The retired game show host visited Edmonton on Thursday to continue his campaign to have the city’s Valley Zoo send the aging and ailing Asian elephant to a sanctuary in San Andreas, Calif.
Mr. Barker said that while he’s delighted the zoo doesn’t plan to bring in any more elephants once Lucy dies, he doesn’t accept the facility’s claim that she’s better off where she is.
“We want them to talk to people . . . and come to terms with the fact that Lucy is not going to get better at the zoo,” he said.
The zoo has said Lucy is too sick to make the move.
Mr. Barker, visiting Edmonton along with several animal rights organizations, has been lobbying the city since last winter to ship Lucy to a sanctuary run by the Performing Animal Welfare Society.
There, she would live in a 12-hectare enclosure with four other female Asian elephants.
Mr. Barker, the former host of TV’s The Price is Right, was invited by the city to meet with Lucy and her veterinarian and other zoo staff.
Lucy’s breathing problems make it too dangerous to move her from the zoo, officials said this week.
Although a malformed 2.6-kilogram molar thought to be making it hard for her to breathe through her trunk fell out Aug. 28, a checkup last week by an international elephant expert showed her nasal passages are still severely constricted, zoo veterinarian Dr. Milton Ness said.

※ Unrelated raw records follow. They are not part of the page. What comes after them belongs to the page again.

Calculated properties

HfO2 in Pca21, Si on Hf's site, charge +1, spin 1/2, about C1 symmetry, nucleus: Hf with 7 O at 2.01 to 2.48 Å, 2.48 Å from the atom with the most spin by PBEsol on HSE06 geometries (remark: the electron may be partly the host's own; the isotropic part lacks core polarization) => Hf-177 isotropic HFCC -3.33 MHz, axial part (A∥ − A_iso)/2 of the ¹⁷⁷Hf hyperfine tensor 0.26 MHz
the gas-phase reaction Ta(OMe)5 + SiH4 → TaH(OMe)4 + SiH3(OMe) by r2SCAN-D4//PBE0-D3(BJ) (remark: not checked against measurements) => ΔH_rxn at 298 K 50.4 kJ/mol
Hacac on Rh(111), Hacac: acetylacetone (enol) by optB88-vdW//rev-vdW-DF2 (remark: the same calculation in rev-vdW-DF2 missed its lab check on binding energies) => harmonic-oscillator adsorption free energy at 10 Pa, 200 °C -0.07 eV, harmonic-oscillator adsorption free energy at 10 Pa, 300 °C 0.25 eV, harmonic-oscillator adsorption free energy at 10 Pa, 400 °C 0.55 eV
a 4-layer stack of WS2 in AbA CaC AbA BaB stacking, sites lettered from the bottom, anions in capitals by rev-vdW-DF2 (remark: not checked against measurements) => lattice parameter fixed to that of the isolated monolayer 3.170 Å, interlayer binding energy Eb per interface 22.61 meV Å⁻², ΔV (top vacuum − bottom vacuum) -0.2 mV, out-of-plane polarization P_2D (positive upward) -0.002 pC/m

formula	symmetry	functional	result
monoclinic BaMgF6	C2/m	r2SCAN	quadrupole coupling size (Mg) 12.2 MHz; highest NQR line (Mg) 3.64 MHz
tetragonal Sr2NiSbN	P4/mmm	r2SCAN	quadrupole coupling size (Ni) 5.29 MHz; highest NQR line (Ni) 2.64 MHz; field gradient Vzz (Sb) 37.0 ×10²¹ V/m²; field gradient's asymmetry (Sb) 0.00; quadrupole coupling size (Sb) 486 MHz; highest NQR line (Sb) 146 MHz
monoclinic CaMgF4	C2/c	r2SCAN	quadrupole coupling size (Mg) 4.68 MHz; highest NQR line (Mg) 1.30 MHz
Ni2CuB2	P4/mbm	r2SCAN	quadrupole coupling size (Cu) 4.68 MHz; highest NQR line (Cu) 2.34 MHz; field gradient Vzz (B) -0.34 ×10²¹ V/m²; field gradient's asymmetry (B) 0.83; quadrupole coupling size (B) 0.331 MHz; highest NQR line (B) 0.184 MHz
orthorhombic TiGeTe4	Cmc2_1	r²SCAN+rVV10	quadrupole coupling size (Ge) 52.0 MHz; highest NQR line (Ge) 8.57 MHz
hexagonal ScTa6Sn6	P6/mmm	r2SCAN	quadrupole coupling size (Ta) 2583 MHz; highest NQR line (Ta) 510 MHz
tetragonal Ca2NiZn3Ge4	P-4m2	r2SCAN	quadrupole coupling size (Ni) 3.36 MHz; highest NQR line (Ni) 1.68 MHz
tetragonal Sr2ScPt4Sn3	P-4m2	r2SCAN	quadrupole coupling size (Sc) 15.7 MHz; highest NQR line (Sc) 3.36 MHz
tetragonal YNiZnGa2	I-4m2	r2SCAN	quadrupole coupling size (Ga) 12.8 MHz; highest NQR line (Ga) 7.30 MHz
tetragonal CaPdAlSi2	I-4m2	r2SCAN	quadrupole coupling size (Pd) 56.3 MHz; highest NQR line (Pd) 16.9 MHz; field gradient Vzz (Al) -1.15 ×10²¹ V/m²; field gradient's asymmetry (Al) 0.00; quadrupole coupling size (Al) 4.08 MHz; highest NQR line (Al) 1.23 MHz
orthorhombic YCuOS	Pmmn	r2SCAN	quadrupole coupling size (S) 1.93 MHz; highest NQR line (S) 0.991 MHz
Na6OBr4	R-3c	r2SCAN	quadrupole coupling size (O) 0.907 MHz; highest NQR line (O) 0.272 MHz
orthorhombic LaNi2Al3	Cmcm	r2SCAN	quadrupole coupling size (Ni) 9.46 MHz; highest NQR line (Ni) 4.81 MHz
rhombohedral Ba3Pd2	R-3c	r2SCAN	quadrupole coupling size (Pd) 32.0 MHz; highest NQR line (Pd) 9.59 MHz
KSr2NbO5	Immm	r2SCAN	quadrupole coupling size (Sr) 44.9 MHz; highest NQR line (Sr) 7.25 MHz; field gradient Vzz (Nb) -7.38 ×10²¹ V/m²; field gradient's asymmetry (Nb) 0.57; quadrupole coupling size (Nb) 57.1 MHz; highest NQR line (Nb) 9.26 MHz
tetragonal TaPdAl2	P4/mmm	r2SCAN	quadrupole coupling size (Pd) 100 MHz; highest NQR line (Pd) 30.0 MHz; field gradient Vzz (Al) -1.03 ×10²¹ V/m²; field gradient's asymmetry (Al) 0.00; quadrupole coupling size (Al) 3.66 MHz; highest NQR line (Al) 1.10 MHz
{"compound": "a-InGaZnO4 at a low density of 5.53 g/cm³", "system": "O atom (neighbours Ga at 1.83 Å (which has 4 O), Ga at 1.83 Å (4 O), In at 2.08 Å (5 O)), undefected host, quenched structure no. 4, broadening width 1 eV, energies corrected to reproduce the experimental peak in ZnO", "method": "r²SCAN with half a core hole", "remark": "not checked against measurements; a learned potential made the glass", "oxygen K-edge photoabsorption cross section at peak 1 of 2 [Mb]": 1.25, "cross section at the 2nd of 2 maxima in the O K-edge NEXAFS [Mb]": 1.22}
DFT results

At the r2SCAN+rVV10 level, NbTe3 [Cmcm, No. 63] shows a colour CIELAB (L*) of 70, a colour CIELAB (a*) of 1, a colour CIELAB (b*) of -6 and a colour CIELAB (C*) of 6.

DFT results

- single Ir atom on free-standing graphene with a divacancy whose rim is decorated with one H on each of its 4 atoms: RPBE on r²SCAN+rVV10 geometries (remark: the same calculation in r2SCAN+rVV10 missed its lab check; a lower state that displaces an atom of the sheet isn't counted) binding energy (at its deepest site, against the free atom, positive if bound) 3.18 eV, energy relative to an adatom on the pristine sheet (at its deepest site) -2.53 eV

crystal & space group & system & theory & remark & result & experimental value \\
\hline
TiBiFe₂O₆ & R3 & - & DFT (PBEsol) & not the ground state & net magnetization 0.90 μB/atom & - \\
tetragonal NaPb & P4/mmm, No. 123 & (1 1 0) surface plane, 11.9 Å slab & PBE+SOC & - & work function Φ 2.57 eV & - \\
rock-salt NaBr & Fm-3m & - & SevenNet-l3i5 (machine-learned potential) & - & arithmetic mean of the Voigt and Reuss shear moduli 10.20 GPa; Hill-averaged Young's modulus 26.00 GPa; elastic tensor component C$_{11}$ 35.27 GPa; elastic tensor component C$_{12}$ 11.20 GPa; elastic tensor component C$_{44}$ 9.13 GPa; polycrystalline Poisson's ratio ν (Hill average) 0.275 & shear modulus 11.57 GPa (rock salt, 295 K, Hill average of single-crystal elastic constants, ultrasonic pulse), Young's modulus 29 GPa, C11 38.7 GPa (rock-salt, single crystal, 293 K), C12 10.13 GPa (NaCl type, single crystal, 298 K, adiabatic), C44 9.7 GPa (rock-salt, single crystal, 293 K), Poisson's ratio 0.26 (cubic, 293 K, polycrystal average from single-crystal data) \\
orthorhombic ZnGeN2 & Pna21 & (010) surface, 9.6 Å film & HSE06@PBE & - & conduction band minimum below the vacuum level 3.97 eV & - \\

Computed values

Within DFT-LDA, B<sub>6</sub>AsP<sub>3</sub>Sb<sub>2</sub> in P1, #1 is found to have a calculated bandgap energy of 0.67 eV.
Within hybrid DFT (HSE06), Sc2Co3Ir (R-3m) is found to have a volume of 13.7 Å³/atom.

CsInBr2 (R-3m) (+1.5% biaxial strain in the (0001) plane) was studied in CHGNet 0.3.0 (machine-learned potential), where its volume equals 43.8 Å³/atom.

PBE run on NbNi9Zn2 (space group P4/mmm, #123) finished: maximum site-projected spin moment = 0.375 Bohr magnetons
PBEsol run on MoTe2, freestanding sheet finished: softest optical mode frequency at q = 0 (negative if unstable) = 118.1 cm-1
In2TaMoS4 in P-6m2 / r2SCAN / width of the clear window above the lowest plasmon: 0.00 eV / width of the hyperbolic range of photon energy: 0.30 eV / chroma C*: 14 / lightness L*: 64 / redness a*: -2 / yellowness b*: -14
NaY4Se5 in R-3m / r2SCAN+rVV10 / width of the clear window above the lowest plasmon: 0.63 eV / width of the hyperbolic range of photon energy: 0.41 eV / chroma C*: 49 / lightness L*: 44 / redness a*: 48 / yellowness b*: 8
DFT results

| crystal | space group | method | density [g/cm³] | energy above competing phases [meV/atom] |
|---|---|---|---|---|
| trigonal Ba5Co2Nb2O14 | P-3m1 | r2SCAN+U | 5.71 | 54 |
| CaPdH2 | P4/mmm | r2SCANh | 5.13 | 16 |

First-principles data

4H-SiC (P6_3mc, No. 186), Fe-for-Si substitution, 4H polytype, charge -2, spin 2, on the hexagonal site of Si, about Cs symmetry, nucleus: Si with 4 C at 1.81 to 1.91 Å, 3.08 Å from the atom with the most spin by HSE06 (remark: sensitive to the k-mesh; the isotropic part lacks core polarization) => eigenvalue of A(²⁹Si) closest to zero -4.44 MHz, ²⁹Si principal hyperfine coupling constant (intermediate in magnitude) -5.10 MHz, largest-magnitude principal component of A(²⁹Si) -6.45 MHz
α-quartz SiO2 (P3_221, No. 154), interstitial N, charge 0, spin 1/2, about C1 symmetry, nucleus: Si with 4 O at 1.61 Å, 4.23 Å from the atom with the most spin by HSE06 (remark: the isotropic part lacks core polarization) => eigenvalue of A(²⁹Si) closest to zero -0.32 MHz, ²⁹Si principal hyperfine coupling constant (intermediate in magnitude) -0.43 MHz, largest-magnitude principal component of A(²⁹Si) -0.95 MHz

The examination by Dr. James Oosterhuis, principal veterinarian at the San Diego Wild Animal Park in California, included looking up her trunk with a three-metre fibre-optic endoscope while she was under sedation.
Mr. Ness said the latest information shows the stress of such a trip would make it so hard for her to get enough oxygen that it might kill her.
“To move her at the [limit] of her respiratory capacity, her ability to breathe . . . is tantamount to signing a certificate of her death.”
Edmonton’s community services general manager, Linda Cochrane, said the elephant’s well-being is her main concern.
“Let me be perfectly clear. Lucy will not be moved from the Valley Zoo. It’s time to end the debate and get on with the business of letting the trained staff go on with the task of caring for the animals,” she said.
“The city has the utmost confidence in this team of caregivers.”
At the Edmonton news conference, Barker was joined by elephant behaviour expert Dr. Joyce Poole, Ed Stewart, PAWS co-founder, and elephant veterinarian Dr. Dan Famini.
Mr. Barker and his entourage were to meet Lucy at the Edmonton Valley Zoo Thursday afternoon.